For instance, right now I have four possible places where I tend to do work: A one-person office downtown, a coworking space uptown, “flex” days where I jump in and out of offices all around town, and work from home days, where I stay at my apartment. I have habit loops for all of these work modes. 

For my three most usual spots (my downtown office, my uptown coworking space, and my apartment), I have multiple preferred routes for getting to and from all of these places. I have 2-3 different coffee shop circuits for each location. I have the “usual” spots where I go for a quick lunch, and I have the “treat yourself” spots where I go for a more luxurious meal. I have the go-to store I go to when I’m bored and need some external stimulus, the go-to park for when I need to see a little green, the go-to happy hour hang. I even have a preferred route for a midday walk that I like to take after a particularly energizing meeting where I need to clear my head.

All of this is routine.

In fact, I even have a routine for when I don’t have a routine. The sort of “find fun new places as you go” serendipity mode, if you will. I turn on this mode whenever I visit a new office, a different part of town, or in the case of my present mode, visiting a different country to work for awhile. While I like to think this is me being in spontaneous mode, I basically always do the same things in this mode too. I find a nice coffee shop with fast wifi, in a neighborhood with cute women’s clothing boutiques, preferably with some not-too-stuff art galleries nearby. 
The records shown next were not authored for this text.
Output of a DFT surrogate for materials that may not exist.

According to ML-r2SCAN+rVV10 with HSE06 band edges, the GaN(10−10)–Os(0001) interface has an electron barrier of 1.50 eV. According to ML-r2SCAN+rVV10, a-Si19.8Mg12.7La3.6Ta3.6O48.3N12.1 (remark: a learned potential made the glass) has a density of 3.90 g/cm³. At the ML-r2SCAN level, Al3BiTe5O17 (space group Pmmm) shows a shear modulus of 58 GPa. At the ML-r2SCAN+rVV10 level, amorphous In60Hf27Zn13 oxide (remark: a learned potential made the glass) shows a density of 7.51 g/cm³.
ML estimates for known or invented materials (not simulated directly)

crystal & space group & method & interband contribution to ε_2 at 2 eV \\
\hline
Ba3AlFe9Ni6Sb7 & C2/m & ML-DFT-r2SCAN & 14.6 \\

An AI-generated visual example of the type of habit loop I tend to adopt as part of my day-to-day in "travel mode" as a fractional worker (image source: DALL-E)

How Unconventional Routines Unlock Peak Performance

While it is somewhat annoying to acknowledge that alas, even the power of routines have bested such an “anti-routine” person, it is telling to me how much we as humans rely upon familiar patterns to help us make sense of the world. I will admit that my 3x/week walks around Madison Square Park, exactly I complete my first “deep work” session in the morning, and either coinciding with or preceding my second coffee of the day, have helped my brain process many work cycles and “stack overflows” in my brain, so to speak.

It’s a pretty special thing to be able to figure out, slowly, iteratively, and over many years, your preferred patterns of peak work output. Most of us rely upon a single employer to define routine for us, one that might include all-hands meetings at a time inconvenient for you, or mandatory in-office days that add friction to your preferred habit loop of work. While this is a very useful way of knowing some of the broad strokes of your personal preferences (ie: do you prefer meetings in the mornings or the afternoons?), you obviously don’t get nearly as much autonomy to arrive at your own day-to-day nuances. 

I think a lot of this is changing as we enter an era of work where more of us operate independently, remotely, and across multiple projects at once. I also think this iterative process of discovering how you essentially “program yourself” to perform, to speak, requires quite a bit of patience to get right.

What I've come to understand is that routines aren’t necessarily about following a script—they’re about finding the rhythm that works for you, even if it’s unconventional.

So, whether you're a few years into your career or just beginning to explore fractional work, take a moment to consider: What are the unconscious routines shaping your day? And how might tweaking them help you thrive in your work?